§ **Work required**
Check the statements against the text about the Archbishop of Canterbury's comments on extremism, and for each one answer yes if it agrees or no if it does not, quoting the exact words that decide it.
1. The Archbishop made his comments during a lecture in London.
2. The Archbishop received an honorary doctorate.
3. A series of high profile figures called for people to use the term Islamic State.

§ **Text block**
========================
Anybody under 25 who claims to be a follower of any religion has of course been brainwashed into that belief as a child. Right now, among all the religions, Islam allows the creation of more terrorists than any other religion.

It is not often that I find the Archbishop of Canterbury in agreement with my views, but in this case he seems to have applied some of his common sense:

The Telegraph: Claims that the atrocities of the Islamic State have “nothing to do with Islam” are harming efforts to confront and combat extremism, the Archbishop of Canterbury has insisted.

Religious leaders of all varieties must “stand up and take responsibility” for the actions of extremists who profess to follow their faith, the Most Rev Justin Welby said.

He argued that unless people recognise and attempt to understand the motivation of terrorists they will never be able to combat their ideology effectively. 

It follows calls from a series of high profile figures for people to avoid using the term Islamic State – also known as Isil, Isis and Daesh – because, they say, its murderous tactics go against Islamic teaching and that using the name could help legitimise the group’s own propaganda.

But the Archbishop said that it is essential to recognise extremists’ religious motivation in order to get to grips with the problem. ……

His comments came during a lecture at the Catholic Institute of Paris, as he was awarded an honorary doctorate.

Of course the Archbishop did not say much about the fact that the vast majority of all Catholics and all Anglicans are brainwashed into following those religions as children by their parents.

I wonder what would happen if parents did not force children to follow a particular religion. Over 99% of all who claim to have a particular religious belief have been forced into that belief as children.
========================
§ **Data extract**

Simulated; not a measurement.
{"formula": "Zr10CoBi6", "space_group": "P-31m", "property": "Bader charges", "method": {"name": "r²SCAN, with Bader's analysis of the density", "program": "our DFT code", "known_error": "In our tests on over 100 crystals, our DFT code's and VASP's mean charges of an element differed by 0.01 e in the median, and by about 0.3 e at most, in perchlorates, where our DFT code's match a calculation with all the electrons."}, "notes": ["Sites are numbered by element in the order of the structure's list, and are given only where an element's atoms differ by 0.05 e or more.", "A Bader charge is not an oxidation state: in a salt it's usually smaller, and in an alloy it also counts how the atoms share the space.", "Our own script averages the atoms' charges, and gives any maximum of the density on a bond between two like atoms of a non-metal or metalloid to those atoms.", "Electrons between the atoms, as in an electride, count as an atom's unless the density has a maximum there.", "The values leave out spin–orbit coupling.", "The remaining notes are on the crystal's structure and ground state.", "r²SCAN puts the magnetic metals Cr, Fe and Co too low in energy beside many of their compounds, so one that has been made can seem unstable, most of all where that element is among its competing phases."], "caution": "The crystal's structure or ground state is in some doubt; see the notes after the results.", "values": {"mean_charges_e": {"Zr": 1.09, "Co": -1.99, "Bi": -1.49}, "charges_of_unlike_sites_e": {"Zr1": 0.9, "Zr2": 0.94, "Zr3": 1.21}, "mean_basin_volumes_Å3": {"Zr": 17.9, "Co": 21.7, "Bi": 31.6}}, "structure": {"cell": {"a": 8.713, "c": 5.93}, "sites": [["Zr", "2c", "1/3", "2/3", 0], ["Zr", "2d", "1/3", "2/3", 0.5], ["Zr", "6k", 0.241, 0, 0.2384], ["Co", "1a", 0, 0, 0], ["Bi", "6k", 0.3928, 0, 0.749]], "relaxed_in": "r²SCAN", "starting_structure": "a guess, made by putting other elements into another crystal's structure, and relaxing or resizing it with learned potentials"}, "ground_state": {"method": "r²SCAN", "program": "our DFT code", "energy_above_hull_meV_per_atom": 18, "magnetic_order": "antiferromagnetic", "kind_of_order_is_decided_in_this_method": false}, "notes_on_the_results": {"notes": ["The remaining notes are on the crystal's structure and ground state.", "The magnetic order is undecided, since the lowest states are too close to rank with confidence. DFT often gives a metal weak moments that the real one lacks, so this one's may not be real."]}, "run_times": {"this_property": ["Our DFT code, r²SCAN single point with Bader charges (34 atoms, 162 k-points, spin-polarised): 7.7 min on 16 vCPUs (AMD EPYC)."]}}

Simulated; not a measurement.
{"property": "how strain changes a point defect's energies", "host": "α-quartz", "formula": "SiO2", "defect": "As on a site of Si paired with an interstitial F", "symbol": "As_Si–F_i", "method": "Plane-wave PAW DFT, in a supercell of 144 sites with one k-point away from Γ, Gaussian smearing of 0.01 eV and no symmetry, at 0 K and without vibrations, dispersion or spin–orbit coupling. Each charge starts from its own lowest site, structure and spin, which a search of many sites, rebonded shapes and random moves had found in r²SCAN and HSE06, without strain and with an older build. HSE06 relaxed the atoms to 0.005 eV/Å without strain, and to 0.01 at each strain of the series. DD-r²SCAN, r²SCAN and HSEsol each moved the atoms again, without strain. Each method has its own lattice and elastic constants, and its cutoff's middle is 510 eV in HSE06, 570 eV in DD-r²SCAN, 570 eV in r²SCAN and 570 eV in HSEsol. DD-r²SCAN is a dielectric-dependent global hybrid on r²SCAN, whose 41.7% of exact exchange is the inverse of r²SCAN's optical permittivity. G₀W₀ gives only the slope of the host's gap, on r²SCAN's orbitals and lattice and among 4×4×2 k-points, and warned that its gap or screening isn't converged. Each relaxed cell was searched for lower electronic states, with an open shell's net spin held. A strained one starts from the unstrained structure and magnetic order, so another form may come lower under strain. Dipoles come from the stress less the perfect supercell's, averaged over the defect's own symmetry. Charged formation energies have Kumagai and Oba's correction, with r²SCAN's static permittivity and its slope in the strain. Their dipoles take the band edge's own slope, in place of the program's estimated offset.", "known_error": "Against measurements, and as a share of their mean size, HSE06 missed the volumes of 12 dopants in Si, Ge, GaAs and diamond by 20% on average, the pressure shifts of 16 levels in Si, Ge, GaAs and InP by 19%, and the traceless dipoles of 6 defects in Si and diamond by 26%, with every clear sign right. Most of those levels' shifts are largely the band's own. No other host was checked, and so no oxide or nitride.", "definitions": "Strain and stress are positive in tension. The conventional cell's a lies along x and its b in the plane of x and y, and tensors are listed as xx, yy, zz, yz, xz and xy. The elastic dipole is minus the formation energy's slope in the strain, with the atoms' chemical potentials fixed. The relaxation volume is that energy's slope in the pressure, where 1 Å³ is 6.24 meV/GPa. It's the crystal's change of volume at a fixed number of sites. A charged defect's values depend on where its electrons go, and have the Fermi level tied to the valence band's top unless they name the conduction band. Where a strain splits either edge, dipoles and slopes take its mean, while the series takes the highest valence state and the lowest conduction one. Under biaxial strain the crystal is a film on the named plane with a free face, and under uniaxial stress a bar along the named direction with free sides, both by linear elasticity. Slopes are for the printed orientation under each equivalent plane or direction. The series takes at each sign the one that lowers the energy most, as if the defect could turn. Each charge is oriented and turned by itself, so the difference of two charges' printed slopes needn't be a level's. The values hold only for the printed form and its copies under the host's symmetry. Any form on an unlike site or along an unlike bond wasn't strained, though it can lie close in energy and have slopes of the other sign.", "notes": ["By the search it can also take the charge -2, at which it wasn't strained.", "All the methods share a supercell and k-point that needn't have the host's symmetry. Where an unpaired electron has nearly equal orbitals to choose from, that can pick one or turn the dipole.", "r²SCAN has no value for the charge +1, since its spin was shared out differently.", "DD-r²SCAN has no value for the charge 0, since an atom moved 0.69 Å from HSE06's structure.", "r²SCAN has no value for the charge 0, since an atom moved 0.97 Å from HSE06's structure.", "HSEsol has no value for the charge 0, since an atom moved 0.73 Å from HSE06's structure.", "In HSE06 an atom of the charge 0 moved 0.9 Å from the structure that the search had found.", "At a volume change of -1.5% in HSE06, the charge 0 may have changed its form, as an atom moved 0.61 Å."], "host_crystal": {"space_group": "P3_221", "a_b_c_Å": {"HSE06": [4.982, 4.982, 5.467], "DD-r²SCAN": [4.904, 4.904, 5.392], "r²SCAN": [4.919, 4.919, 5.416], "HSEsol": [4.932, 4.932, 5.418]}, "volume_per_atom_Å3": {"HSE06": 13.06, "DD-r²SCAN": 12.48, "r²SCAN": 12.61, "HSEsol": 12.68}, "bulk_modulus_GPa": {"HSE06": 32, "DD-r²SCAN": 36, "r²SCAN": 38, "HSEsol": 31}, "elastic_constants_in_HSE06_GPa": {"C11": 87, "C12": -3, "C13": 7, "C14": 20, "C24": -20, "C33": 94, "C44": 55, "C56": 20, "C66": 45}, "band_gap_eV": {"HSE06": 7.7, "DD-r²SCAN": 10.63, "r²SCAN": 6.61, "HSEsol": 7.73}, "gap_under_pressure_meV_per_GPa": {"HSE06": 105.0, "DD-r²SCAN": 129.0, "r²SCAN": 93.1, "HSEsol": 104.0, "G₀W₀": 77.2}, "dipole_to_add_per_unit_charge_for_the_conduction_band_in_HSE06_eV": [3.5, 3.5, 3.0, 0.0, 0.0, 0.0]}, "states": [{"charge": 1, "net_spin_μB": 1, "structure_in_HSE06": {"point_group_within_0.04_Å": "1", "in_words": "One As has 4 O at 1.67 to 1.68 Å, and lies on a site of Si, which in the perfect crystal has 4 neighbours at a mean 1.61 Å. One F lies between the sites, with 1 O at 1.94 Å and 1 As at 2.44 Å. The host's other largest moves are O by 0.35 Å and O by 0.31 Å. The largest moments, in μB, are 0.55 on F and 0.36 on O.", "nearest_atoms_Å": ["As -0.55 -0.42 0.93", "F 0.62 0.52 -0.99", "O 0.93 -0.09 1.62", "O -0.53 -1.69 -0.17", "O -1.54 -0.98 2.17", "O -1.27 0.99 0.40", "O 2.41 0.58 -1.75"]}, "Bader_charges_and_volumes_in_HSE06": "As +3.08 e and 6.7 Å³; F -0.39 e and 13.1 Å³; the perfect host's O -1.68 e and 18.2 Å³; the perfect host's Si +3.35 e and 2.7 Å³", "elastic_dipole_eV": {"HSE06": [0.4, 1.0, 0.9, 0.4, -1.7, 1.2], "DD-r²SCAN": [1.5, 1.1, 1.4, 0.4, -2.3, 1.2], "HSEsol": [0.0, 0.9, 0.6, 0.4, -1.0, 1.1]}, "relaxation_volume_Å3": {"HSE06": 3.8, "DD-r²SCAN": 5.9, "HSEsol": 2.3}, "relaxation_volume_with_the_Fermi_level_at_the_conduction_band_Å3": {"HSE06": 20.6, "DD-r²SCAN": 26.6, "HSEsol": 19.0}, "slopes_of_the_formation_energy": {"meV_per_%_of_biaxial_strain": {"(0 0 1)": {"HSE06": -13, "DD-r²SCAN": -23, "HSEsol": -7}}, "meV_per_%_of_strain_under_uniaxial_stress": {"[1 0 0]": {"HSE06": -1, "DD-r²SCAN": -10, "HSEsol": 3}, "[1 1 0]": {"HSE06": -25, "DD-r²SCAN": -30, "HSEsol": -21}, "[0 1 0]": {"HSE06": 8, "DD-r²SCAN": 10, "HSEsol": 8}}}}, {"charge": 0, "net_spin_μB": 0, "structure_in_HSE06": {"point_group_within_0.1_Å": "1", "in_words": "One As has 4 O at 1.71 to 1.75 Å and 1 F at 1.76 Å, and lies on a site of Si, which in the perfect crystal has 4 neighbours at a mean 1.61 Å. One F lies between the sites, with 1 As at 1.76 Å. One O lies between the sites, with 1 Si at 1.62 Å and 1 As at 1.71 Å. A site of O, which in the perfect crystal has 2 neighbours at a mean 1.61 Å, is empty, with 1 As at 1.58 Å and 1 Si at 1.74 Å from its middle. In all, the count of empty sites is 1, and that of guests and atoms off their own sites 4. The host's other largest moves are O by 0.48 Å, O by 0.31 Å and O by 0.30 Å.", "nearest_atoms_Å": ["As -0.57 -0.48 -0.15", "O 0.41 -0.32 1.23", "O -1.47 0.91 -0.57", "F 0.79 0.12 -1.08", "Si 1.82 -0.80 1.89", "O -0.64 -1.82 -1.22", "O -1.84 -1.19 0.82", "O 2.30 0.60 -3.02", "O 4.17 2.34 -2.96"]}, "Bader_charges_and_volumes_in_HSE06": "As +3.14 e and 6.1 Å³; F -0.74 e and 14.0 Å³; O -1.44 e and 15.9 Å³", "elastic_dipole_eV": {"HSE06": [5.2, 6.1, 6.4, -1.9, -1.4, 2.2]}, "relaxation_volume_Å3": {"HSE06": 29.6}, "slopes_of_the_formation_energy": {"meV_per_%_of_biaxial_strain": {"(0 0 1)": {"HSE06": -104}}, "meV_per_%_of_strain_under_uniaxial_stress": {"[1 0 0]": {"HSE06": -53}, "[1 1 0]": {"HSE06": -73}, "[0 1 0]": {"HSE06": -25}}}}], "levels": [{"transition": "(+1/0)", "above_the_valence_band_eV": {"HSE06": 0.09}, "growth_of_its_distance_from_the_valence_band_meV_per_GPa": {"HSE06": 161}, "growth_of_its_distance_from_the_conduction_band_meV_per_GPa": {"HSE06": -56}}], "agreement_of_the_methods": "Each of the defect's volumes and slopes has 1 to 3 methods. Of the 6 that aren't close to zero, they differ on the sign of 1 (the uniaxial slope for the charge +1 on [1 0 0]), and their range is a median 46% of the largest size.", "series_in_HSE06": {"hydrostatic_pressure": {"volume_change_%": [-1.5, 0.0, 1.5], "pressure_GPa": [0.52, 0.0, -0.45], "band_gap_eV": [7.754, 7.702, 7.649], "charge_+1": {"change_in_formation_energy_meV": [13, 0, -5], "the_same_at_the_conduction_band_meV": [65, 0, -58], "mean_distance_from_As_to_its_4_nearest_O_Å": [1.675, 1.675, 1.674], "mean_distance_from_F_to_its_1_nearest_O_Å": [1.934, 1.941, 1.948]}, "charge_0": {"change_in_formation_energy_meV": [85, 0, -84], "mean_distance_from_As_to_its_4_nearest_O_Å": [1.722, 1.72, 1.72], "mean_distance_from_F_to_its_1_nearest_As_Å": [1.754, 1.756, 1.758]}, "(+1/0)_above_the_valence_band_eV": [0.167, 0.095, 0.015]}, "biaxial_strain_on_(0 0 1)": {"strain_%": [-2.0, -1.0, 0.0, 1.0, 2.0], "stress_GPa": [-1.82, -0.88, 0.0, 0.78, 1.53], "volume_change_per_unit_strain": 1.85, "band_gap_eV": [7.834, 7.768, 7.702, 7.633, 7.55], "rise_of_the_valence_top_beyond_its_mean_slope_meV": [-1, -1, 0, 4, 21], "charge_+1": {"change_in_formation_energy_meV": [38, 16, 0, -5, 13], "the_same_at_the_conduction_band_meV": [170, 82, 0, -74, -139], "mean_distance_from_As_to_its_4_nearest_O_Å": [1.676, 1.676, 1.675, 1.674, 1.673], "mean_distance_from_F_to_its_1_nearest_O_Å": [1.923, 1.932, 1.941, 1.949, 1.959]}, "charge_0": {"change_in_formation_energy_meV": [216, 106, 0, -100, -194], "mean_distance_from_As_to_its_4_nearest_O_Å": [1.718, 1.719, 1.72, 1.721, 1.723], "mean_distance_from_F_to_its_1_nearest_As_Å": [1.755, 1.755, 1.756, 1.757, 1.758]}, "(+1/0)_above_the_valence_band_eV": [0.273, 0.185, 0.095, -0.001, -0.112], "notes": ["At +1% and +2%, (+1/0) lies in the valence band, so the charge +1 isn't stable in the gap there, though the supercell holds it."]}, "uniaxial_stress_along_[1 0 0]_unless_another_is_named": {"strain_%": [-1.0, 0.0, 1.0], "stress_GPa": [-0.8, 0.0, 0.8], "volume_change_per_unit_strain": 0.89, "band_gap_eV": [7.733, 7.702, 7.657], "rise_of_the_valence_top_beyond_its_mean_slope_meV": [0, 0, 13], "charge_+1": {"direction": ["[0 1 0]", null, "[1 1 0]"], "change_in_formation_energy_meV": [-8, 0, -10], "the_same_at_the_conduction_band_meV": [23, 0, -55], "mean_distance_from_As_to_its_4_nearest_O_Å": [1.674, 1.675, 1.674], "mean_distance_from_F_to_its_1_nearest_O_Å": [1.938, 1.941, 1.946]}, "charge_0": {"direction": ["[0 1 0]", null, "[1 1 0]"], "change_in_formation_energy_meV": [22, 0, -69], "mean_distance_from_As_to_its_4_nearest_O_Å": [1.719, 1.72, 1.72], "mean_distance_from_F_to_its_1_nearest_As_Å": [1.757, 1.756, 1.758]}, "(+1/0)_above_the_valence_band_eV": [0.125, 0.095, 0.036]}}, "run_times": ["HSE06 relaxation and search for lower states of the perfect supercell, in the DFT code (144 atoms): 24 s on one H200.", "HSE06 relaxation and search for lower states, in the DFT code, 2 runs (145 atoms): 27 s each on one H200.", "HSE06 relaxations and searches for lower states under strain of the perfect supercell, in the DFT code, 2 runs (144 atoms): 36 to 37 s each on one H100.", "HSE06 relaxations and searches for lower states under strain of the perfect supercell, in the DFT code, 2 runs (144 atoms): 38 to 68 s each on one H200.", "HSE06 relaxations and searches for lower states under strain, in the DFT code, 2 runs (145 atoms): 144 to 199 s each on one H200.", "DD-r²SCAN relaxation and search for lower states of the perfect supercell, in the DFT code (144 atoms): 47 s on one H200.", "DD-r²SCAN relaxation and search for lower states, in the DFT code, 2 runs (145 atoms): 38 to 43 s each on one H200.", "r²SCAN relaxation and search for lower states of the perfect supercell, in the DFT code (144 atoms): 97 s on 8 vCPUs (AMD EPYC).", "r²SCAN relaxation and search for lower states, in the DFT code, 2 runs (145 atoms): 136 to 681 s each on 8 vCPUs (AMD EPYC, Intel Xeon).", "HSEsol relaxation and search for lower states of the perfect supercell, in the DFT code (144 atoms): 46 s on one H200.", "HSEsol relaxation and search for lower states, in the DFT code, 2 runs (145 atoms): 35 to 36 s each on one H200.", "r²SCAN relaxation and search for lower states of the perfect supercell, in the DFT code (288 atoms): 246 s on 16 vCPUs (AMD EPYC).", "r²SCAN relaxation and search for lower states, in the DFT code, 2 runs (289 atoms): 425 to 775 s each on 16 vCPUs (Intel Xeon)."]}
========================
§ **Result below**
1. No: "during a lecture at the Catholic Institute of Paris"
2. Yes: "he was awarded an honorary doctorate"
3. No: "calls from a series of high profile figures for people to avoid using the term Islamic State"